Supplied passage:
══════════════════════════════

Thread
#prefect-community
    Peyton Murray

    Peyton Murray

    1 year ago
    I want to define a task that stores results before running it inside a flow, like this:
    import prefect as pf
    from prefect.engine.results import LocalResult
    
    @pf.task(checkpoint=True, result=LocalResult(dir=path_to_result)
    def my_task(a, b, c):
        return do_stuff(a, b, c)
    
    with pf.Flow('my flow') as flow:
        my_task(1, 2, 'foo')  # <--- I want to be able to specify path_to_result here
    
    flow.run()
    What's the right way to structure this to specify
    path_to_result
    at the indicated location?
    Kevin Kho

    Kevin Kho

    1 year ago
    Hey @Peyton Murray, I think you need to use the Task class like:
    from prefect import task, Flow, Task
    from prefect.engine.results import LocalResult
    
    class MyTask(Task):
        def __init__(self, a, b, c):
            self.a = a
            self.b = b
            super().__init__(result=LocalResult(c))
    
        def run(self):
            return self.a + self.b
    
    with Flow('my flow') as flow:
        abc = MyTask(1, 2, 'foo')()  # <--- I want to be able to specify path_to_result here
        
    flow.run()
    Peyton Murray

    Peyton Murray

    1 year ago
    Thanks @Kevin Kho - and what if my task returns more than one value in a tuple? Do I need to subclass
    *prefect.engine.serializers.Serializer*()
    ? I have a task which returns train and test dataframes and I'd like to write them to two separate local files.
    Kevin Kho

    Kevin Kho

    1 year ago
    I am not sure this can work with the result and serializers. I tried using the
    PandasSerializer
    and it doesn’t work because the PandasSerializer expects a dataframe and calls
    to_whatever
    on it. It doesn’t expect a tuple of DataFrames. I suggest you just use
    pd.read_csv()
    or what you need inside the task and load it in the subsequent tasks to support the
    nout=2
    . I assume you tried using the
    PandasSerializer
    and got an error right?

══════════════════════════════

Description of the task:
Using the thread on storing Prefect task results, give short answers to these:
1. Which variable does Peyton Murray want to specify where my_task is called inside the flow?
2. In Kevin Kho's code, which class does MyTask subclass?
3. What does the PandasSerializer expect, according to Kevin Kho?

══════════════════════════════

Computed values

T′-La2O4Pd was studied in PBEsol, where its atomic volume equals 14.5 A^3/atom. In the lab, it shows a volume of 14.82 Å³/atom (diffraction).
Within PBE, indium metal (space group Cmme) (at 1 GPa) is found to have an atomic volume of 26.7 A^3/atom. Measurements on In (I4/mmm) at ambient pressure find a volume of 25.49 Å³/atom (diffraction).
Within PBE, a 2D form of Ge2SSe is found to have an electron affinity of 3.30 eV.
CdCl4Zn (space group C2/m) was studied in PET-OMAD-S+D3(BJ) (machine-learned potential), where its atomic volume equals 21.6 A^3/atom.
AgGaO4Sr2 (space group P4/mmm) (strained +3% in shear between [110] and [001]) was studied in HSE06@PBE, where its calculated lowest direct bandgap equals 3.249 eV.
Au3Na5O4 (space group I4/mmm) was studied in MACE-MPA-0 (machine-learned potential), where its atomic volume equals 16.6 A^3/atom.
C2Cd3Te2Zn3 (space group Cmm2) ((001) biaxial strain, ε = +2.4%) was studied in PET-OMAD-S (machine-learned potential), where its strain energy equals 7.575 meV atom⁻¹ and its mean biaxial stress (tension positive) equals 2.520 GPa.
NbZrTi2O8 (space group Imm2) was studied in SevenNet-0 (machine-learned potential) (remark: without LO-TO splitting), where its top zone-centre optical mode equals 647 cm^-1.
Within PBE, SiTa2V3 (space group P63/mmc) is found to have an atomic volume of 14.8 A^3/atom.
norsethite BaC2MgO6 (space group R-3m) ((10-10) plane strained biaxially by +2.25%, remaining dimensions unchanged) was studied in HSE06@PBE, where its calculated band gap equals 6.16 eV.
Within PET-OMat-S+D3(BJ) (machine-learned potential), Zn4Te2SSe (space group Amm2) (at 2 GPa) is found to have an atomic volume of 23.7 A^3/atom.
Within PW91, CoGeNiSi (space group P21) ((100) biaxial strain, ε = -1.5%) (remark: doubtful: it includes the strain energy of another functional's geometry) is found to have a strain energy of 4.103 meV atom⁻¹.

══════════════════════════════

Your response:
1. path_to_result
2. Task
3. A dataframe